I've discussed this topic before twice at length with little feedback:
https://lists.apache.org/thread.html/6e2bedbbf5c2b28af4237d0936dc21f056fdafa2ea0c0b457285b9dc@%3Cdev.couchdb.apache.org%3E
https://lists.apache.org/thread.html/16a310e3342d3f1ca73fb85f62829b76bbfa3759e418386b07e2827f@%3Cdev.couchdb.apache.org%3E
I have 4 specific proposals to get us back on track:
1. Get more targeted build workers for ppc64le and aarch64 platforms.
This is critical while we wait for #4 below. By having >1 hardware
platform to build on for each of these, we can hopefully pass those
architectures regularly, and start building real downloads and
Docker
images for each of these. I know the user community really wants this.
If we get at least 2 of each worker, I'll change Jenkinsfile to use
those tagged workers rather than the qemu emulation we currently
have (and is failing).
2. Receive and provision the new CouchDB Jenkins build machine. IBM is
being very generous in getting this set up, and Paul Davis mentioned
the machine should be ready in the very near future.
Provisioning will have to include Docker + the qemu support. See
https://issues.apache.org/jira/browse/INFRA-18322 for details on that
and https://issues.apache.org/jira/browse/INFRA-17404 for the general
provisioning approach (we download Jenkins .jar from the ASF machine,
set it up to be `runit`-run on boot, run as many as we can on the
machine (I think the HW was selected to run 8 of these at once),
install the prerequisites, and request the 8x worker+password infos
from ASF Infra.
We have a choice: do we set this up just as 8x Jenkins workers, or do
we also start running our own Jenkins master (potentially on
couchdb-vm2)? The motivation to do the latter would be to add
credentials that could be used for automatic uploading of binaries to
places like bintray and Docker. (I am currently engaged with Infra in
trying to solve this for many projects, including Apache OpenWhisk.
One of the major limiting factors is that the shared ASF Jenkins
master's credentials can be accessed by all users on the server. This
is obviously a security nightmare.)
At the moment, we are "OK" using the ASF Jenkins master instance. But
as soon as we start depending on this service widely (see below) it'll
be very disruptive to take it down, even for a day or two. So it may
be best to make this decision sooner rather than later.
I'll be in touch with Infra next week on the global "automated
binary builds" issue, and will ask for guidance at that time.

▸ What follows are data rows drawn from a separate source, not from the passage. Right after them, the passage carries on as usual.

Relaxed structures: Au2Na

In Au2Na, one Na atom in 8 was replaced by As or Pb. All runs used one cell of 24 atoms, in which the atoms and the lattice relaxed.

As substituting for Na in Au2Na (Fd-3m), 1 in 8, relaxed in PBE (VASP):
{"group": "P-43m", "cell": {"a": 7.917}, "sites": [["As", "1a", 0, 0, 0], ["Au", "4e", 0.3753, 0.3753, 0.3753], ["Au", "12i", 0.1256, 0.1256, 0.3758], ["Na", "3c", 0, 0.5, 0.5], ["Na", "4e", 0.2412, 0.2412, 0.7588]]}

Pb substituting for Na in Au2Na (Fd-3m), 1 in 8, relaxed in PBE (VASP):
{"group": "P-43m", "cell": {"a": 7.953}, "sites": [["Au", "4e", 0.3753, 0.3753, 0.3753], ["Au", "12i", 0.126, 0.126, 0.377], ["Na", "3c", 0, 0.5, 0.5], ["Na", "4e", 0.2526, 0.2526, 0.7474], ["Pb", "1a", 0, 0, 0]]}

Relaxed structures: ZrTa4C5

Films of ZrTa4C5 with (010) faces were cut to different thicknesses. Each has the bulk's composition, and bare surfaces. The in-plane lattice was held at the bulk's, and all atoms relaxed.

The (010) surface of ZrTa4C5 (Immm), 4.5 Å film, relaxed in PBE (VASP):
20
Lattice="15.9771 0 0 0 3.1931 0 0 0 15.2618" pbc="T T F"
C 6.285 0 6.383
C 9.692 0 6.383
Zr 7.989 1.597 6.351
C 3.137 0 6.524
C 12.84 0 6.524
C 0 0 6.628
Ta 4.713 1.597 6.587
Ta 11.264 1.597 6.587
Ta 1.569 1.597 6.745
Ta 14.408 1.597 6.745
Ta 6.419 0 8.517
Ta 9.558 0 8.517
C 7.989 1.597 8.634
Ta 3.275 0 8.675
Ta 12.702 0 8.675
C 4.851 1.597 8.738
C 11.126 1.597 8.738
Zr 0 0 8.911
C 1.704 1.597 8.879
C 14.273 1.597 8.879

The (010) surface of ZrTa4C5 (Immm), 6.8 Å film, relaxed in PBE (VASP):
30
Lattice="15.9771 0 0 0 3.1931 0 0 0 17.5237" pbc="T T F"
C 0 0 6.405
C 3.171 0 6.448
C 12.806 0 6.448
C 6.296 0 6.464
C 9.681 0 6.464
Zr 7.989 1.597 6.515
Ta 1.602 1.597 6.656
Ta 4.751 1.597 6.682
Ta 11.226 1.597 6.682
Ta 14.375 1.597 6.656
Zr 0 0 8.762
Ta 3.202 0 8.762
Ta 6.426 0 8.762
Ta 9.551 0 8.762
Ta 12.775 0 8.762
C 1.649 1.597 8.762
C 4.799 1.597 8.762
C 7.989 1.597 8.762
C 11.178 1.597 8.762
C 14.328 1.597 8.762
Ta 4.751 1.597 10.841
Ta 11.226 1.597 10.841
Ta 1.602 1.597 10.868
Ta 14.375 1.597 10.868
Zr 7.989 1.597 11.008
C 0 0 11.118
C 3.171 0 11.076
C 6.296 0 11.06
C 9.681 0 11.06
C 12.806 0 11.076

The (010) surface of ZrTa4C5 (Immm), 9.0 Å film, relaxed in PBE (VASP):
40
Lattice="15.9771 0 0 0 3.1931 0 0 0 19.7855" pbc="T T F"
C 6.283 0 6.449
C 9.694 0 6.449
C 0 0 6.457
C 3.159 0 6.489
C 12.818 0 6.489
Zr 7.989 1.597 6.462
Ta 1.593 1.597 6.68
Ta 4.737 1.597 6.671
Ta 11.24 1.597 6.671
Ta 14.385 1.597 6.68
C 7.989 1.597 8.647
C 4.794 1.597 8.722
C 11.183 1.597 8.722
Ta 6.406 0 8.775
Ta 9.571 0 8.775
C 1.649 1.597 8.761
C 14.328 1.597 8.761
Zr 0 0 8.852
Ta 3.208 0 8.858
Ta 12.77 0 8.858
Ta 4.781 1.597 10.927
Zr 7.989 1.597 10.934
Ta 11.196 1.597 10.927
C 6.339 0 11.024
C 9.638 0 11.024
Ta 1.582 1.597 11.01
Ta 14.395 1.597 11.01
C 0 0 11.138
C 3.194 0 11.063
C 12.783 0 11.063
Ta 3.252 0 13.115
Ta 6.396 0 13.105
Ta 9.581 0 13.105
Ta 12.726 0 13.115
Zr 0 0 13.324
C 1.706 1.597 13.337
C 4.83 1.597 13.296
C 7.989 1.597 13.329
C 11.148 1.597 13.296
C 14.271 1.597 13.337

Relaxed surfaces of Ca4AlSi3 (P-1)

Miller indices refer to the conventional cell with roughly a = 10.0 Å, b = 8.0 Å, c = 5.9 Å, alpha = 90.0°, beta = 69.3°, gamma = 66.3°. A slab's termination, or an adsorbate's site, needn't be the most stable one. Unless it was free, the lattice is the bulk crystal's, which may come from another functional.

A (001) slab (4 Al, 16 Ca and 12 Si atoms), relaxed in r2SCAN:
32
Lattice="8.0194 0 0 -4.0028 9.1217 0 0 0 23.5138" pbc="T T F"
Ca -1.046 4.621 7.571
Ca 3.06 4.583 7.59
Ca -0.952 9.062 7.57
Ca 2.969 9.099 7.584
Al 1.003 2.277 8.19
Si 5.016 2.274 8.303
Si 0.991 6.829 8.327
Si -2.984 6.864 8.294
Si 3.033 2.292 9.742
Si 6.996 2.261 9.748
Si -1.014 6.846 9.751
Al 3.03 6.846 9.832
Ca 1.039 0.038 10.548
Ca 0.971 4.532 10.49
Ca 4.974 0.039 10.565
Ca 5.054 4.508 10.566
Ca 3.046 2.242 12.949
Ca -1.036 6.895 12.947
Ca 6.982 2.243 12.966
Ca 3.047 6.87 13.024
Al 0.988 4.557 13.681
Si 1.025 0.02 13.766
Si 5.031 4.557 13.763
Si 0.985 9.111 13.772
Si 3.005 0.007 15.211
Si -1.017 4.539 15.219
Si 3.027 4.574 15.187
Al 7.018 0.004 15.324
Ca 1.049 2.304 15.93
Ca 4.97 2.34 15.944
Ca -2.956 6.781 15.943
Ca 0.958 6.819 15.924

Relaxed structures: CdPtH6

Hydrostatic pressure was applied to CdPtH6. The atoms and the lattice relaxed at each pressure.

CdPtH6 (R-3), at 1.5 GPa, relaxed in PBEsol (VASP):
{"group": "R-3", "cell": {"a": 4.474, "c": 11.869}, "sites": [["Cd", "3a", 0, 0, 0], ["H", "18f", 0.003, 0.3897, 0.091], ["Pt", "3b", 0, 0, 0.5]]}

CdPtH6 (R-3), at 3 GPa, relaxed in PBEsol (VASP):
{"group": "R-3", "cell": {"a": 4.421, "c": 11.769}, "sites": [["Cd", "3a", 0, 0, 0], ["H", "18f", 0.0048, 0.6079, 0.909], ["Pt", "3b", 0, 0, 0.5]]}

CdPtH6 (R-3), at 6 GPa, relaxed in PBEsol (VASP):
{"group": "R-3", "cell": {"a": 4.341, "c": 11.6}, "sites": [["Cd", "3a", 0, 0, 0], ["H", "18f", 0.0164, 0.6038, 0.9092], ["Pt", "3b", 0, 0, 0.5]]}

Relaxed structures: TaSe2

The amount of P in TaSe2 was varied, by putting it in place of one Se atom (site 4 of 4) in cells of 24 and 6 atoms. In each cell the atoms and the lattice relaxed.

TaSe2 (R3m), relaxed in rev-vdW-DF2 (CP2K):
{"group": "R3m", "cell": {"a": 3.476, "c": 38.037}, "sites": [["Se", "3a", 0, 0, 0.2898], ["Se", "3a", 0, 0, 0.4557], ["Se", "3a", 0, 0, 0.5436], ["Se", "3a", 0, 0, 0.7106], ["Ta", "3a", 0, 0, 0.0002], ["Ta", "3a", 0, 0, 0.1663]]}

P substituting for Se (site 4 of 4) in TaSe2 (R3m), 6.25% P, relaxed in r2SCAN+D3(BJ) (our DFT code):
{"group": "R3m", "cell": {"a": 6.932, "c": 37.532}, "sites": [["P", "3a", 0, 0, 0.2918], ["Se", "3a", 0, 0, 0.4584], ["Se", "3a", 0, 0, 0.5433], ["Se", "3a", 0, 0, 0.708], ["Se", "9b", 0.0005, 0.5003, 0.2887], ["Se", "9b", 0.0009, 0.5005, 0.5456], ["Se", "9b", 0.0017, 0.5008, 0.7097], ["Se", "9b", 0.0031, 0.5015, 0.4567], ["Ta", "3a", 0, 0, 0.8348], ["Ta", "3a", 0, 0, 0.9986], ["Ta", "9b", 0.0125, 0.5062, 0.9983], ["Ta", "9b", 0.013, 0.5065, 0.8344]]}

P substituting for Se (site 4 of 4) in TaSe2 (R3m), 6.25% P, relaxed in rVV10 (our DFT code):
{"group": "R3m", "cell": {"a": 7.022, "c": 37.808}, "sites": [["P", "3a", 0, 0, 0.2914], ["Se", "3a", 0, 0, 0.4578], ["Se", "3a", 0, 0, 0.5437], ["Se", "3a", 0, 0, 0.7086], ["Se", "9b", 0.0007, 0.5004, 0.5461], ["Se", "9b", 0.0008, 0.5004, 0.2882], ["Se", "9b", 0.0018, 0.5009, 0.7104], ["Se", "9b", 0.0031, 0.5016, 0.4561], ["Ta", "3a", 0, 0, 0.8347], ["Ta", "3a", 0, 0, 0.9986], ["Ta", "9b", 0.0129, 0.5064, 0.8343], ["Ta", "9b", 0.0134, 0.5067, 0.9984]]}

P substituting for Se (site 4 of 4) in TaSe2 (R3m), 6.25% P, relaxed in HSE06+D3(BJ) (our DFT code):
{"group": "R3m", "cell": {"a": 6.795, "c": 35.889}, "sites": [["P", "3a", 0, 0, 0.2889], ["Se", "3a", 0, 0, 0.4566], ["Se", "3a", 0, 0, 0.5453], ["Se", "3a", 0, 0, 0.7103], ["Se", "9b", 0.0008, 0.5004, 0.2862], ["Se", "9b", 0.0012, 0.5006, 0.7119], ["Se", "9b", 0.0037, 0.5018, 0.4547], ["Se", "9b", 0.1668, 0.3335, 0.8813], ["Ta", "3a", 0, 0, 0.8352], ["Ta", "3a", 0, 0, 0.9986], ["Ta", "9b", 0.0108, 0.5054, 0.9981], ["Ta", "9b", 0.014, 0.507, 0.8346]]}

P substituting for Se (site 4 of 4) in TaSe2 (R3m), 6.25% P, relaxed in rev-vdW-DF2 (CP2K):
{"group": "R3m", "cell": {"a": 6.945, "c": 37.767}, "sites": [["P", "3a", 0, 0, 0.7086], ["Se", "3a", 0, 0, 0.2917], ["Se", "3a", 0, 0, 0.4562], ["Se", "3a", 0, 0, 0.542], ["Se", "9b", 0.1668, 0.3336, 0.7874], ["Se", "9b", 0.1669, 0.3338, 0.045], ["Se", "9b", 0.1674, 0.3348, 0.6233], ["Se", "9b", 0.168, 0.336, 0.8769], ["Ta", "3a", 0, 0, 0.0014], ["Ta", "3a", 0, 0, 0.1651], ["Ta", "9b", 0.1724, 0.3448, 0.4989], ["Ta", "9b", 0.1727, 0.3455, 0.3351]]}

P substituting for Se (site 4 of 4) in TaSe2 (R3m), 25% P, relaxed in r2SCAN+D3(BJ) (our DFT code):
6
Lattice="-3.451 0 0 -1.7255 2.9887 0 1.7255 -0.9962 -12.2679" pbc="T T T"
Se 0 0 -10.773
Se -1.726 0.996 -7.662
Ta 0 0 -6.007
Se -1.726 0.996 -4.349
P -3.451 1.992 -1.642
Ta 0 0 -0.221

P substituting for Se (site 4 of 4) in TaSe2 (R3m), 25% P, relaxed in rVV10 (our DFT code):
6
Lattice="-3.5006 0 0 -1.7503 3.0316 0 1.7503 -1.0105 -12.4163" pbc="T T T"
Se 0 0 -10.871
Se -1.75 1.011 -7.789
Ta 0 0 -6.1
Se -1.75 1.011 -4.408
P -3.501 2.021 -1.645
Ta 0 0 -0.211

P substituting for Se (site 4 of 4) in TaSe2 (R3m), 25% P, relaxed in HSE06+D3(BJ) (our DFT code):
6
Lattice="-3.3743 0 0 -1.6871 2.9222 0 1.6871 -0.9741 -11.7224" pbc="T T T"
Se 0 0 -10.208
Se -1.687 0.974 -7.399
Ta 0 0 -5.735
Se -1.687 0.974 -4.064
P -3.374 1.948 -1.677
Ta 0 0 -0.206

P substituting for Se (site 4 of 4) in TaSe2 (R3m), 25% P, relaxed in rev-vdW-DF2 (CP2K):
6
Lattice="-3.4577 0 0 -1.7288 2.9944 0 1.7288 -0.9981 -12.3107" pbc="T T T"
Se 0 0 -10.797
Se -1.729 0.998 -7.703
Ta 0 0 -6.023
Se -1.729 0.998 -4.341
P -3.458 1.996 -1.669
Ta 0 0 -0.226

Relaxed structures: LiAlSn2P4

In LiAlSn2P4 at 3 GPa, every P atom was replaced by As or Sb. Each began in the structure of LiAlSn2P4, and the atoms and the lattice relaxed at 3 GPa within its symmetry.

LiAlSn2P4 (I-4), at 3 GPa, relaxed in PBE (VASP):
{"group": "I-4", "cell": {"a": 5.605, "c": 11.356}, "sites": [["Al", "2c", 0, 0.5, 0.25], ["Li", "2a", 0, 0, 0], ["P", "8g", 0.2263, 0.2505, 0.1244], ["Sn", "2b", 0, 0, 0.5], ["Sn", "2d", 0, 0.5, 0.75]]}

LiAlSn2As4 (I-4), at 3 GPa, relaxed in PBE (VASP):
{"group": "I-4", "cell": {"a": 5.808, "c": 11.799}, "sites": [["Al", "2c", 0, 0.5, 0.25], ["As", "8g", 0.2225, 0.2475, 0.1231], ["Li", "2a", 0, 0, 0], ["Sn", "2b", 0, 0, 0.5], ["Sn", "2d", 0, 0.5, 0.75]]}

LiAlSn2Sb4 (I-4), at 3 GPa, relaxed in PBE (VASP):
{"group": "I-4", "cell": {"a": 6.24, "c": 12.66}, "sites": [["Al", "2c", 0, 0.5, 0.25], ["Li", "2a", 0, 0, 0], ["Sb", "8g", 0.2221, 0.2446, 0.1219], ["Sn", "2b", 0, 0, 0.5], ["Sn", "2d", 0, 0.5, 0.75]]}

Relaxed crystal structures

In (R-3m), relaxed in r2SCAN:
{"group": "R-3m", "cell": {"a": 3.807, "c": 6.488}, "sites": [["In", "3a", 0, 0, 0]]}
Relaxed crystal structures

CsMnHP3O10 (C2), relaxed in r2SCAN:
{"group": "C2", "cell": {"a": 8.982, "b": 8.664, "c": 6.55, "beta": 113.36}, "sites": [["Cs", "2a", 0, 0, 0], ["Mn", "2b", 0, 0.6669, 0.5], ["H", "2b", 0, 0.251, 0.5], ["P", "2a", 0, 0.5674, 0], ["P", "4c", 0.1768, 0.3832, 0.3925], ["O", "4c", 0.0529, 0.2557, 0.3585], ["O", "4c", 0.0653, 0.6552, 0.8581], ["O", "4c", 0.1416, 0.4523, 0.149], ["O", "4c", 0.1492, 0.8306, 0.521], ["O", "4c", 0.1628, 0.5138, 0.5398]]}

CsMnP (P4/nmm), relaxed in r2SCAN:
{"group": "P4/nmm", "origin": 1, "cell": {"a": 4.175, "c": 12.954}, "sites": [["Mn", "2a", 0, 0, 0], ["P", "2c", 0, 0.5, 0.1009], ["Cs", "2c", 0, 0.5, 0.7494]]}

CsMn4P3 (P4/mmm), relaxed in r2SCAN:
{"group": "P4/mmm", "cell": {"a": 4.095, "c": 10.268}, "sites": [["Cs", "1a", 0, 0, 0], ["P", "1b", 0, 0, 0.5], ["P", "2h", 0.5, 0.5, 0.2338], ["Mn", "4i", 0, 0.5, 0.3575]]}

Cs2MnP2 (Ibam), relaxed in r2SCAN:
{"group": "Ibam", "cell": {"a": 7.572, "b": 14.193, "c": 6.302}, "sites": [["Mn", "4a", 0, 0, 0.25], ["P", "8j", 0.1533, 0.0858, 0], ["Cs", "8j", 0.1564, 0.3476, 0]]}

Cs3Mn2P2H (I4/mmm), relaxed in r2SCAN:
{"group": "I4/mmm", "cell": {"a": 4.285, "c": 25.64}, "sites": [["Mn", "4d", 0, 0.5, 0.25], ["P", "4e", 0, 0, 0.1998], ["Cs", "4e", 0, 0, 0.3702], ["Cs", "2a", 0, 0, 0], ["H", "2b", 0, 0, 0.5]]}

3. Switch our PR gate on GitHub from Travis CI to Jenkins CI. This way,
people won't be blocked on PRs waiting forever anymore, since we'll
have a lot of compute resources at our disposal. That said,
**PEOPLE HAVE TO START FIXING THE INTERMITTENT TEST CASE FAILURES**
or we'll be right back to "Hey, it didn't pass...I'll just click
Retry" again. 😒 🤢 This will have to be a team effort.
4. Get rid of all timeouts in all test cases. A few proposals for this
were made in the context of ExUnit. Can we get some more progress
here?
https://github.com/apache/couchdb/issues/2030
https://github.com/apache/couchdb/pull/2039
5. Once 4 is done, we can consider moving aarch64/ppc64le/other binary
builds to qemu support, meaning we can test all platforms just on
simple x86_64 machines. It's not a required move, but if we lose
access to the other platforms, or they go down, it's a backup
strategy.
What do people think?